Algorithm timing

I have an algorithm that works with extremely large numbers around the order of 2, raised to a power of 4,500,000. I am using the BigInteger class in .NET 4 to handle these numbers.

The algorithm is very simple in that it is the only loop that reduces a large seed based on some predefined criteria. With each iteration, the number decreases by about 10 exponents, so that in the next iteration, 45,000,000 becomes 4,499,990.

I am currently getting 5.16 iterations per second, or 0.193798 seconds per iteration. Based on this, the total time for the algorithm should be approximately 22 hours to bring the exponent value down to 0.

The problem is that as the number decreases, the time it takes to process the number in memory also decreases.
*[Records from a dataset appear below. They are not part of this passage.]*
First-principles data

When the product complex of the gas-phase reaction Al(CH3CH(CH3)O)(CH3)2 + Si(OCH3)(OSiH3)3 → Al(CH3O)(CH3)2 + Si(OSiH3)3(OCH(CH3)2) (singlet; second reactant: a molecular model of a methoxy group; surface modeled: silica) is calculated with ωB97X-D3(BJ), the entropy at 298 K and 1 bar relative to the separated reactants is -259.4 J/(mol K) and the total Hirshfeld charge on the first reactant's atoms is 0.10 e.
When the encounter complex of NbF5 and (CH3)2NNH2 in the gas-phase protolysis yielding Nb(CH3N(CH3)NH)F4 and HF (in the singlet electronic state) is calculated with ωB97X-D3(BJ), the entropy at 298 K and 1 bar relative to the separated reactants is -182.1 J/(mol K) and the total Hirshfeld charge on the first reactant's atoms is -0.24 e.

Calculated properties

Pt3Cd (Pm-3m), (221) surface by r²SCAN → work function φ 4.9 eV
Hf2Hg2N (P-3m1, #164), (01-13) surface plane by r²SCAN → work function φ 3.8 eV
Simulation summary

* (110) SrTiO$_3$/LaAlO$_3$ perovskite SL, 2 and 2 cation planes in turn, stress-free: HSE06 on r²SCAN+rVV10 geometries (remark: not checked against measurements) energy with respect to 0.5 SrTiO$_3$ + 0.5 LaAlO$_3$ in their perovskite phases 37.6 meV per formula unit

## triclinic Bi4O2(SO4)S3 in No. 2
r2SCAN+rVV10 results
calculated E_gap: 1.89 eV

## trigonal Sc2Zr3O4N2I4 in No. 164
HSE results
calculated E_gap: 2.06 eV

## ZnInSbTe in R3m
r2SCAN+rVV10 results
calculated E_gap: 0.67 eV

## hexagonal Co4SbTe3 in No. 194
r²SCAN results
calculated E_gap: 0.00 eV

## monoclinic MgBe2H6 in No. 15
HSE results
calculated E_gap: 6.12 eV

## Li2MgAs2 in P63mc
r2SCAN+rVV10 results
calculated E_gap: 0.00 eV

## orthorhombic ordered W0.5Mo0.5O3 in No. 19
HSE results
calculated E_gap: 4.18 eV

## cubic Ca2SnS4 in No. 227
DD-r2SCANH with spin-orbit coupling results
calculated E_gap: 1.97 eV
expt.: Ca2SnS4 (orthorhombic): band gap = 2.32 eV

## rhombohedral YRhW3O12 in No. 148
an optimally tuned hybrid with spin-orbit coupling results
calculated E_gap: 4.55 eV

## orthorhombic LaCo2As3 in No. 57
r2SCAN+rVV10 results
calculated E_gap: 0.00 eV

## monoclinic CuTcO3 in No. 9
r2SCAN+U results
calculated E_gap: 0.64 eV

## schiavinatoite (NbBO4)
HSE results
calculated E_gap: 4.24 eV

## Cu2MoO3 in Pm
r²SCAN results
calculated E_gap: 0.00 eV

## triclinic Pr2B4O8ICl in No. 1
HSE results
remark: 4f levels left out
calculated E_gap: 3.67 eV

## Ta2Cr2C3 in R-3m
r²SCAN results
calculated E_gap: 0.00 eV

## rhombohedral BiAtO2 in No. 166
HSE results
calculated E_gap: 0.00 eV

## B2 CsAu
r²SCAN results
calculated E_gap: 1.32 eV
expt.: band gap = 2.5 eV

## PbGeO4 in P2/c
HSE results
calculated E_gap: 1.60 eV

## monoclinic Cs3HSe2O8 in No. 12
HSE results
calculated E_gap: 6.07 eV

## triclinic AgZnAlO3 in No. 1
r²SCAN results
calculated E_gap: 0.27 eV

## tetragonal Sr5CaRu3H18 in No. 119
HSE results
calculated E_gap: 3.65 eV

## rhombohedral Li3Sc3MgCu4Ga4 in No. 160
GGA-PBEsol results
calculated E_gap: 0.00 eV

## orthorhombic BeAlAsTe in No. 31
r2SCAN+rVV10 results
calculated E_gap: 1.93 eV

## AgSbS2 in P4122
HSE results
calculated E_gap: 0.87 eV
expt.: AgSbS2 (miargyrite, monoclinic, Cc): band gap = 1.72 eV (powder, diffuse reflectance spectroscopy)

Plus, as the exponentiation rate decreases to the 200,000 range, the iterations per second get huge, and the decrease per iteration also increases exponentially.

Instead of letting the algo run all day, is there a mathematical way to calculate how long it will take based on the initial seed and iterations per second?

This would be very helpful as I can quickly measure the optimization attempts.

Consider the following psuedocode:

double e = 4500000; // 4,500,000.
Random r = new Random();
while (e > 0)
{
    BigInteger b = BigInteger.Power(2, e);
    double log = BigInteger.Log(b, 10);
    e -= Math.Abs(log * r.Next(1, 10));
}